> Task to complete:
Answer the following questions using the market commentary on ECB and Fed interest rates.
(a) How many rate hikes did Martins Kazaks say the ECB has room for this year?
(b) Against which currencies did the euro underperform?
(c) What probability does the CME FedWatch tool assign to a 75bps Fed hike in June?

> Selected passage:
········

Speaking about monetary policy, yesterday, ECB policymaker Martins Kazaks said that his Bank should raise interest rates soon and that it has room for up to three hikes this year, joining the group of officials calling for an earlier exit from stimulus. The ECB has so far signaled that a rate hike could be delivered “some time” after its APP scheme, which is telegraphed to be over in the third quarter.
However, such rhetoric is too vague, and calls for an end in APP early in July so the Bank can lift rates within the same month may have encouraged market participants to bring forth their rate-hike bets and that’s why we saw European indices drifting lower. But why didn’t the euro gain? Actually, it did against most of the other G10s. It underperformed only against the safe-havens JPY and CHF, as well as the US dollar. The reason why EUR/USD kept drifting south is that even with the ECB beginning its hiking cycle in July, the Fed is still expected to proceed much more aggressively. Therefore, there is still ample divergence in monetary policy between those two central banks. According to the CME FedWatch tool, the Fed is widely anticipated to hike by 50bps when it meets next week, while there is a 72% probability for a 75bps hike in June. There is even a 68% chance for 50 more basis points to be added in July.

········

> Supplied information:
# Growing a film: the amorphous limit and substrates: TaBi6SbF40, polymorph F1

The nominal charges in TaBi6SbF40 are Ta +5, Bi +5, Sb +5 and F -1.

········

> Output of the exercise:
(a) Up to three.
(b) The JPY, the CHF and the US dollar.
(c) 72%.